What to expect from today’s talks between Ankara and Yerevan in Moscow?

The process of normalization of Armenian-Turkish relations is one of the key issues for achieving peace and stability in the Caucasus Region

What to expect from today's talks between Ankara and Yerevan in Moscow?

Initially, it is worth paying attention to a very important fact: this time, on the eve of the negotiations, Turkey practically does not voice its main requirements, which it has always put forward as preconditions before – Armenia’s refusal from the policy of recognizing the genocide and supporting Nagorno-Karabakh, as well as the official recognition of the Kars Treaty. This position of Turkey is already encouraging for reaching consensus during negotiations on individual items, and in general for building a constructive dialogue.

During the talks, Turkey today officially proposed the opening of the “Zangezur Corridor” for direct communication between Nakhchivan, Western and Eastern parts of Azerbaijan, as well as with Turkey and Iran.

The opening of the “Zangezur corridor” will contribute to the settlement of the Karabakh conflict, the restoration of two-string relations between Yerevan and Baku, between Ankara and Yerevan. The corridor is also important for the development of EAEU infrastructure projects and further integration of the countries of the region into the Eurasian Space. For Armenia, the corridor is, first of all, economic activity, these are transit duties, these are great prospects. Armenia has a large transit and logistics potential, which remained closed due to the conflict, now the conflict is partly resolved.

It is very important that superpowers such as Russia and the United States expressed their support for the start of the negotiation process. This kind of support provides more opportunities to reach a consensus, unlike the three previous unsuccessful attempts to normalize Armenian-Turkish relations, two of which were initiated by the US and were held with the direct participation of Washington as a moderator.

This time, Armenia officially turned to Russia with a request to mediate in negotiations with Turkey and received a positive response. Russia, as a strategic partner of Armenia, unlike the United States, is more interested in resolving the confrontation between Ankara and Yerevan, and accordingly proposed a more productive format of negotiations. And for Ankara, the status of the Kremlin in this format is much more important than Washington.

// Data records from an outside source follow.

DFT results

Q: What does Tsu-Esaki tunnelling with the PBEsol/HSE06 barrier and PBEsol band mass give for the ZrN electrode on 1.8-nm-thick HfO2 and 0.7-nm-thick SiO2 with 1 zirconium atom(s) in the capping plane, 3 oxygen-plane and 4 contact-plane sites unoccupied, and 1 carbon atom(s) in the second plane?
A: The log₁₀ of the gate current density J_g is -3.06 A/cm².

Computed values

compound  case  method  remark  q_B(reacting Ti, TS) [e]  q_B(reacting Ru, TS) [e]  q_B(reacting O, TS) [e]
clean (100) surface of TiN  reaction RuO4 → RuO3* + O* (dissociative adsorption), 1.16 nm² cell  r2SCAN+rVV10  other bonds change too; the saddle covers only a later part of the step  1.92  1.09  -1.08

EU Special Representative for the South Caucasus and the Crisis in Georgia Toivo Klaar welcomed the meeting between the representatives of Armenia and Turkey.

“Good news: Representatives of Armenia and Turkey are meeting in Moscow,” Klaar tweeted.

He noted that the normalization of relations and the opening of communications is an important goal that the EU fully supports.

In the negotiation process, the Armenian side is represented by Vice Speaker Ruben Rubinyan – he has little diplomatic experience compared to his Turkish partner Serdar Kilich. It was not by chance that the Turkish leadership chose Kılıç as a candidate – he grew up in a diplomatic family, has extensive political experience and is in the immediate circle of President Erdogan. On the Turkish side, the entire negotiation process is coordinated by Turkish Vice President Oktay, which means ensuring the highest level of the negotiation process.

Earlier, Ankara, having initiated the creation of the “3 + 3” platform, began to build constructive relations with Moscow in the context of a situational partner, although at the same time increasing its geopolitical influence in the Transcaucasian region.

Everything is very natural and there is nothing surprising in this process: each country, especially regional powers, defend their geopolitical interests and build their own geopolitical strategy. As for today’s talks specifically, despite the ideological and geopolitical differences between Moscow, Washington, Brussels and Ankara, all the centers of power I have listed above act as one flank to reach a compromise between Yerevan and Ankara. This position of the world community largely determines the fate of today’s talks in Moscow between Ankara and Yerevan, which will achieve a positive result.